Monday, 2 February 2015

January Status: Extent

In this first monthly status blog post of 2015 I'll be using a technique used last year in this post. But I will explain, so no need to go reading that post before you read this one. To be frank there isn't a great deal of demand from the data for anomalies, but it's as well for me to start using the technique as I will throughout this year.

A separate PIOMAS post will follow when that data is out.

January NSIDC Extent is the third lowest on record for the NSIDC Sea Ice Extent dataset at 13.62M km^2. Note that data for 1987 is missing due to a gap in satellite coverage.

This continues the long term trend of sea ice extent decline, however the difference between the lowest four years is so small they can be considered practically equal (due to the uncertainty involved in assessing actual sea ice extent).

As I will show this low extent is coming from seas bordering the Atlantic and Pacific Oceans. But before I do so I need to define some regions which I will use throughout the year. The regions Wipneus and myself use in our calculations (of extent/area and PIOMAS volume respectively) are from the Cryosphere Today website. I've amended their regions to make some sectors that in my experience best represent regional weather conditions and long term climatological factors.

I've tried to match the above colours to the colours in the graphic below for ease of viewing, it's almost right but not quite.

The graphic above shows the defined sectors' anomalies of sea ice extent, anomalies are the difference from the long term average. To aid comparison with NCEP/NCAR reanalysis I have calculated the long term average as 1981 to 2010, the same 30 year period used for NCEP/NCAR reanalysis.

From the above it can be seen that the Atlantic and Pacific sectors account for all of the deviation below the long term average. Siberian, Alaskan and Central are 'topped out' and have slightly more sea ice extent than average. The Canadian sector has generally more ice than average, both Baffin Bay and Hudson Bay have above average extents for January, the Gulf of St Lawrence is marginally below average.

In terms of the average January extent anomalies Pacific has a negative anomaly at -0.43M km^2, and the Atlantic sector has a negative anomaly at -0.21M km^2. All the other regions have extent anomalies for the January that are above average. This pattern can be appreciated by considering January average anomalies for the Cryosphere Today regions.

As I am working in anomalies that are the same as the NCEP/NCAR anomaly period, using plots of anomalies of various indices of weather should allow the causal factors to fall into place in an obvious manner.

The anomaly of surface temperature does indeed show warmer temperatures in the north Pacific and around Svalbard and eastern Greenland. Referring to the above plot of average January anomalies shows that the Barents and Greenland Seas have low extents. However Laptev has a high extent and from the plot below it can be seen that Laptev is mainly cooler than average.

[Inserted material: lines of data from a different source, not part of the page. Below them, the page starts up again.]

| crystal | space group | case | theory | remark | result |
|---|---|---|---|---|---|
| zinc-blende SiGe | - | (H_{i} + Sn_{Ge}) complex, an ordered alloy, charge -1, atom: Si with 1 H at 1.60 Å, 3 Ge at 2.38 Å and 1 Sn at 2.72 Å, 1.6 Å from the defect | r2SCAN ΔSCF | such values missed their lab check; one k-point can split like atoms by about 0.3 eV; the frozen core may make Si's shifts 10 to 20% too large | initial-state part of the Si 2p shift (relative to the perfect crystal) -0.59 eV; final-state (screening) part of the Si 2p shift (relative to the perfect crystal) 0.07 eV |
| SiO2 on the {0001} faces of 4H-SiC (structural model 3) | - | Si atom (bonded to 3 O at 1.67 to 1.78 Å and 2 C at 1.95 to 2.09 Å; bonded to the added C; 1.2 Å into the amorphous SiO2 from the interface at the C face (000-1) of 4H-SiC) at interstitial C (charge -1; spin moment 1 μB; 0.4 Å into the amorphous SiO2 from the interface at the C face (000-1) of 4H-SiC) in a stack | PBEsol ΔSCF on HSE06 geometries | atoms' shifts narrowly missed their lab check; one small model of the interface; a lower structure may be missing; the frozen core made Si's shifts 12% too large in test molecules; includes this model's interface dipole; not converged with the cell's size | initial-state part of the Si 2p shift (relative to the mean line inside the 4H-SiC without the defect) 0.10 eV |
| silicon | - | (Pt_{Si} + In_{Si}) complex, charge +1, atom: Si with 1 Pt at 2.34 Å and 3 Si at 2.36 to 2.37 Å, 2.3 Å from the defect | r2SCAN ΔSCF | such values missed their lab check; one k-point can split like atoms by about 0.3 eV; the frozen core may make Si's shifts 10 to 20% too large | initial-state part of the Si 2p shift (relative to the perfect crystal) 0.64 eV |
| 4H-silicon carbide | P6_3mc | (Cl_{C} + C_{Si}) complex, 4H polytype, charge +1, on the C site with 4 Si at 1.88 to 1.90 Å and the Si site with 4 C at 1.88 to 1.89 Å, atom: Si with 3 C at 1.82 Å and 1 Cl at 2.24 Å, 2.2 Å from the defect | r2SCAN ΔSCF | such values missed their lab check; the frozen core may make Si's shifts 10 to 20% too large | initial-state part of the Si 2p shift (relative to the same site in the perfect crystal) 1.30 eV |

However caution in interpretation is needed here: absence of sea ice will reveal ocean that is warmer than the surface would be were it ice covered. So the temperatures may simply reflect the lack of ice. To try to disentangle this complication I've moved upward to the 500mb pressure level, about 5km above the surface.
At this height over the Pacific a strong warming is seen, which suggests a greater depth to the warming there than I would expect due to the effect of lack of ice. Over the Atlantic sector the situation is different, here there is a cooling aloft, so lack of ice may be causing the warming in this region.

Sea Level Pressure (SLP) below helps to explain some of what is going on, in the Pacific sector a weak dipole formed by a high over the Bering Sea and a low over Okhostk may be drawing warmer air northwards. In fact the vector winds shown below suggest this is rather weak, with a lack of strong coherent flow over the region from the south. The northernmost Atlantic has a dominant low pressure tendency, this is drawing in air from Scandinavia, which had a warmer than average surface temperature through January.
Note that the warm patch around Svalbard and the north of Greenland is co-located with the dipole bwteeen high pressure over the Laptev Sea and low pressure over Iceland, this might suggest a role for either compaction of ice due to winds blowing onto the ice from the Atlantic, or air and ocean heat being transported to the ice edge from the south. In reality I suspect both are acting.

The surface vector wind anomaly shows the strength of winds in the Atlantic sector, with winds north from Svalbard. In the Pacific sector there is less of a clear pattern, however the low tendency in the north Pacific seems to be entraining southerly air and drawing it into the vicinity of the Bering Sea.

January has been rather uneventful, the lack of ice noted in early January has ended up with Bering Sea January average extent being the lowest since 1979. This is indicative of low ice extent in the Pacific sector which seems to be due to anomalous warmth. The cause of the low extents in the Atlantic sector is less clear but seems to be a result of low pressure in the region, which may imply wind driven compaction, wind driven influx of warmth from the north Atlantic (relatively speaking; it's still damned cold up there), wave action impeding ice formation, and possibly increased downwelling infra-red radiation from clouds.